I remember July, 2006, vaguely. That was the first time I happened upon SR and registered and posted. That was when I truly realized I had a problem. Fail. Almost 12 years; I don’t know whether to laugh or cry. I never doubted the progressive nature but to consider myself now…

I remain in the yet category. When will it happen? Whatever it may be. What will I lose? What will it take to wake up this dumbass? These are questions I’ve wrestled with the last two years while seeing remarkable achievements by all of you. I’ve not met nor even really tried to achieve my own. My longest stretch of sobriety is so pathetic that I almost can’t bring myself to say that it’s been two days or less. In two years! The previous 10 are no less uninspiring.

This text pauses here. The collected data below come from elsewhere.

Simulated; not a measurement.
{"formula": "Rb3SeF", "space_group": "Pm-3m", "property": "refractive index and optical absorption", "method": {"name": "r²SCAN+rVV10 by independent particles, moved to HSE06's gap, without excitons, local fields, phonons or spin–orbit coupling", "program": "dft", "known_error": "In our tests on 54 crystals with direct gaps over 1.2 eV, it missed the refractive index measured below the gap by 3% on average, while Abbe numbers were about a quarter too high, and absorption near the edge was often only half the measured."}, "notes": ["The onsets share the error of HSE06's gap. In our tests on 150 semiconductors to which it gave 1 to 4 eV, HSE06 missed the measured gap by 0.3 eV on average, and was up to about 1 eV too narrow in ionic ones.", "The remaining notes are on the crystal's structure and ground state.", "The gap in r²SCAN+rVV10 is typically 20 to 30% too narrow, by our tests."], "caution": "Some of these results are doubtful; see the notes after them.", "structure": {"cell": {"a": 5.325}, "sites": [["Rb", "3c", 0, 0.5, 0.5], ["Se", "1a", 0, 0, 0], ["F", "1b", 0.5, 0.5, 0.5]], "relaxed_in": "r²SCAN+rVV10", "starting_structure": "a calculated one from the Alexandria database"}, "values": {"refractive_index_at_long_wavelengths": 1.84, "electronic_permittivity": 3.38, "refractive_index_at_589_nm": 1.92, "abbe_number": 12, "onset_of_direct_absorption_at_1_per_μm_eV": 3.05, "onset_above_band_gap_eV": 0.02, "onset_of_direct_absorption_at_10_per_μm_eV": 4.07, "direct_absorption_at_589_nm_per_μm": 0, "efficiency_of_an_ideal_solar_cell_0.5_μm_thick_by_direct_absorption_percent": 3.9}, "ground_state": {"method": "r²SCAN+rVV10", "program": "dft", "energy_above_hull_meV_per_atom": 0, "magnetic_order": "none"}, "notes_on_the_results": {"notes": ["Every transition is moved up by 0.38 eV, which makes the least direct gap 3.03 eV, as in HSE06. That is also its band gap.", "The transition across r²SCAN+rVV10's least direct gap, at Γ, is allowed: its Kane energy 2|p|²/m is 5.39 eV, as a mean over polarisations. That is summed over the 3 transitions within about 0.03 eV of the lowest.", "Up to 10 eV, the mean ε₂, smoothed by 0.1 eV, has peaks of 6.2 at 5.5 eV and 1.7 at 9.6 eV.", "Sunlight (AM1.5G) offers 1.7 mA/cm² above the band gap of 3.03 eV, of which a film 500 nm thick on a mirror, with no reflection at its front, absorbs 1.6. With only the radiative loss of a perfect absorber with that gap, a film's efficiency would be 3.9%.", "Spin–orbit coupling, which is left out, narrows the least direct gap by 0.12 eV, and may move the onsets by as much."]}, "run_times": {"this_property": ["HSE06 single point with band energies (5 atoms, 54 k-points, bands at 3 k-points): 9 s on 16 vCPUs (AMD EPYC).", "r²SCAN+rVV10 single point with independent-particle optics (5 atoms, 108 k-points, 53 bands, k·p interpolation between the k-points): 11 s on 4 vCPUs (Intel Xeon).", "r²SCAN+rVV10 single point with independent-particle optics (5 atoms, 108 k-points, 1 k-point for the optics, 12 empty bands): 5 s on 4 vCPUs (Intel Xeon).", "Together these used 3.5 vCPU-minutes."]}}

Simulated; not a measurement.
{"formula": "AgPbSbS3", "space_group": "P2_1/c", "property": "effective masses", "method": {"name": "r²SCAN without spin–orbit coupling or phonons, as the bare bands' conductivity masses, averaged over each edge's carriers at 300 K", "program": "The DFT code and BoltzTraP2 26.3.1", "known_error": "Without spin–orbit coupling, masses in compounds of Tl, Pb, Bi, Po or At can be far off, and in our tests on two lead chalcogenides were about four times the measured ones or more."}, "notes": ["A carrier's mass is the harmonic mean over directions.", "The distance to the next band is the least at one k-point, among the states within 0.1 eV of the edge.", "Spin–orbit coupling on its heavy atoms can change the masses markedly.", "Coordinates of k are in the reciprocal axes of the conventional cell.", "The remaining notes are on the crystal's structure and ground state.", "r²SCAN puts Cu's and Ag's filled d levels too high, so such a compound's gap is typically 0.6 to 1.1 eV too narrow, and can close.", "With spin–orbit coupling a gap in r²SCAN is usually too narrow, so it needn't be nearer the real one than the gap without."], "caution": "The crystal's structure or ground state is in some doubt; see the notes after the results.", "structure": {"cell": {"a": 5.806, "b": 12.06, "c": 8.325, "beta": 92.16}, "sites": [["Ag", "4e", 0.2322, 0.078, 0.1308], ["Pb", "4e", 0.2609, 0.0817, 0.6483], ["Sb", "4e", 0.2639, 0.7477, 0.1089], ["S", "4e", 0.2294, 0.5934, 0.9049], ["S", "4e", 0.2443, 0.5879, 0.4337], ["S", "4e", 0.3022, 0.2186, 0.3631]], "relaxed_in": "r²SCAN", "starting_structure": "a calculated one from the Materials Project"}, "values": {"electron_mass_mₑ": 0.49, "electron_masses_by_direction_mₑ": {"at 10° from [101]": 0.34, "at 23° from a": 0.59, "along b": 0.66}, "electron_density_of_states_mass_mₑ": 0.92, "effective_density_of_conduction_states_at_300_K_per_cm3": 2.2e+19, "conduction_bottom_at": "near k = (0.5, 0.38, 0)", "distance_to_the_next_conduction_band_eV": 0.0, "hole_mass_mₑ": 1.1, "hole_masses_by_direction_mₑ": {"at 19° from the normal to the bc plane": 0.53, "along b": 1.7, "at 19° from c": 3.5}, "hole_density_of_states_mass_mₑ": 1.8, "effective_density_of_valence_states_at_300_K_per_cm3": 6e+19, "valence_top_at": "near k = (0.46, 0, 0.14)", "distance_to_the_next_valence_band_eV": 0.0}, "ground_state": {"method": "r²SCAN", "program": "dft", "energy_above_hull_meV_per_atom": 48, "magnetic_order": "none"}, "notes_on_the_results": {"notes": ["The remaining notes are on the crystal's structure and ground state.", "Another structure of this formula, a measured one (COD 9011427) in space group P2_1/c too but with its atoms arranged differently, lies 41 meV per atom below the crystal.", "The ground state's band edges weren't searched for again with spin–orbit coupling, so its gap with that may be too wide."]}, "run_times": {"this_property": ["r²SCAN single point with band energies, 7 runs (24 atoms, 48 k-points): from 12 s (bands at 2 k-points) to 68 s (bands at 320 k-points) on 16 vCPUs (AMD EPYC), summing to 4.5 min.", "BoltzTraP2, band interpolation and Boltzmann transport (24 atoms, 9 bands, 743 irreducible k-points): 20 s on 4 vCPUs (AMD EPYC).", "Together these used 74 vCPU-minutes."]}}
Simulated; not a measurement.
{"formula": "V3C2", "space_group": "R-3c", "property": "Bader charges", "method": {"name": "r²SCAN, with Bader's analysis of the density", "program": "our DFT code", "known_error": "In our tests on over 100 crystals, our DFT code's and VASP's mean charges of an element differed by 0.01 e in the median, and by about 0.3 e at most, in perchlorates, where our DFT code's match a calculation with all the electrons."}, "notes": ["A Bader charge is not an oxidation state: in a salt it's usually smaller, and in an alloy it also counts how the atoms share the space.", "Our own script averages the atoms' charges, and gives any maximum of the density on a bond between two like atoms of a non-metal or metalloid to those atoms.", "Electrons between the atoms, as in an electride, count as an atom's unless the density has a maximum there."], "caution": "The crystal's structure or ground state is in some doubt; see the notes after the results.", "structure": {"cell": {"a": 5.06, "c": 13.755}, "sites": [["V", "18e", 0.321, 0, 0.25], ["C", "12c", 0, 0, 0.157]], "relaxed_in": "r²SCAN", "starting_structure": "a calculated one from the Alexandria database"}, "values": {"mean_charges_e": {"V": 1.24, "C": -1.86}, "mean_basin_volumes_Å3": {"V": 9.6, "C": 11.1}}, "ground_state": {"method": "r²SCAN", "program": "our DFT code", "energy_above_hull_meV_per_atom": 53, "magnetic_order": "none"}, "notes_on_the_results": {"notes": ["The remaining notes are on the crystal's structure and ground state.", "Another structure of this formula, one built by analogy with a form of Cr₃C₂, in space group Cmcm, lies 26 meV per atom below the crystal."]}, "run_times": {"this_property": ["Our DFT code, r²SCAN single point with Bader charges (10 atoms, 1,024 k-points): 25 s on 4 vCPUs (AMD EPYC)."]}}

I hope this post does not read as a pity party but just as reality. The support is wonderful but I’m just not utilizing it and clearly remain in the rather drink than be sober category. I have to be honest. The lack of posting is due to the lack of action on my part. It’s difficult to come back time after time after time after time. It’s not because of the shame, though there is that; it’s because I see you all doing great things and getting back after it on the rare occasions there is a slip. So far I am not like that. I want to be like that and it’s why I stick around. It’s hope which for me can be a precious commodity. Somehow, someway it will imprint and I’ll realize that not only is sobriety worth it, but that I can do it too. Preferably it’s not too late when I do. So far it eludes since clearly I don’t want it bad enough.

Moving on, congrats to all on milestones and defeating the hag/beast. It can be a bitch from what I understand. Love and good wishes to all.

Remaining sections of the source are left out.